On the most westernized Park (King) Street, we went to the Oxford University Press Bookstore, which looked just like the bookstore in Swades. The collection was officious and it wasn’t as good as the bookstore I saw in a Delhi mall, which had Arundhati Roy and Han Han. We also bought a delicious rum ball at Flury’s. 


Rum ball

This is the well-known bakery that gets a lot of honor mentions in Bollywood films, though my recent friend still thought American stores had more varieties. The bakery also had a cafe, and I saw a Sikh drinking tea with a businessman there, as well as several white foreigners. We had (badly imitated, overly fried) Chinese food with two fellow international CMCers also traveling in India at Flavors of China. There was a security scanner for weapons, but the someone said that it would be easy sneak a gun in anyways. (Similar situation for Wisconsin--a lot of Madison shops ban concealed firearms but it is allowed by the state.) While we waited on a red light after we exited, a girl-beggar approached us and we both had to look away. A flute seller also played music next to us.

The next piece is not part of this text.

{"compound": "Fe2LaCaO6", "space_group": "P21/m, No. 11", "method": "DFT-HSE06", "theoretical minimum direct band gap [eV]": 0.27}
{"compound": "YZrRu2", "space_group": "P4/mmm", "system": "99Ru Mössbauer spectrum", "method": "DFT-r2SCAN", "chemical isomer shift of Ru relative to ruthenium metal [mm/s]": -0.13, "quadrupolar coupling constant at the Ru nucleus [mm/s]": -0.07, "principal component of the electric field gradient at the ruthenium site [×10²¹ V/m²]": -0.89, "Ru-site field-gradient asymmetry parameter": 0.84}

flute seller on Park Street



I saw faded Communist symbols. I visited the College Street famous for second-handed books, but most English books were too technical and I regretted not understanding Bengali to buy the interesting looking comics.  Vedika sad that University of Calcutta was nearby but didn't regard it as the best school for students.


I also posed next to this epic slogan near College Street, and another slogan that said "Struggle to Study. Study to Change Society." Another hand-made poster said "Culture Sanction of Rape must stop!"




We visited the Asiatic Society that had an incredibly shoddy interior and bureaucratic process for visitors (probably because rarely did anyone visit). A man served as a docent and had to be translated by Vedika. Later an English-speaking female professor of history also introduced some of the old exhibitions items--sutras written on pattra leaves--to us hastily. 



Asiatic Society
After we left, people started going to work (12pm). I was so amazed and I still recount it again. That memory probably has merged with other street scenes I have seen in films. We ate lunch at famous Indian chain Cafe Coffee Day, and I liked the food. A lot of tourist sites closed for several hours in between each day as well as on my last day, including the modern art museum, typical of the unavailable Calcutta. So we walked around and I saw a few boys playing soccer and a lot of beautiful trees. and there was even a Ravi Shankar cover show that night, but Vedika wasn’t that interested. I also bought a table cloth from the bougie fabric store Fab India.
Later on the plane back to Delhi, the two men sitting next to me were those kind of airplane friends, who complained about the Calcutta’s slow pace and red tape. They started saying how the people were so lazy and never got their work done. I was surprised no other person came to their objection on the plane. The more I read about it now, let it be from writer Amit Chaudhuri or some other source, I wish to visit Calcutta again for longer periods of time.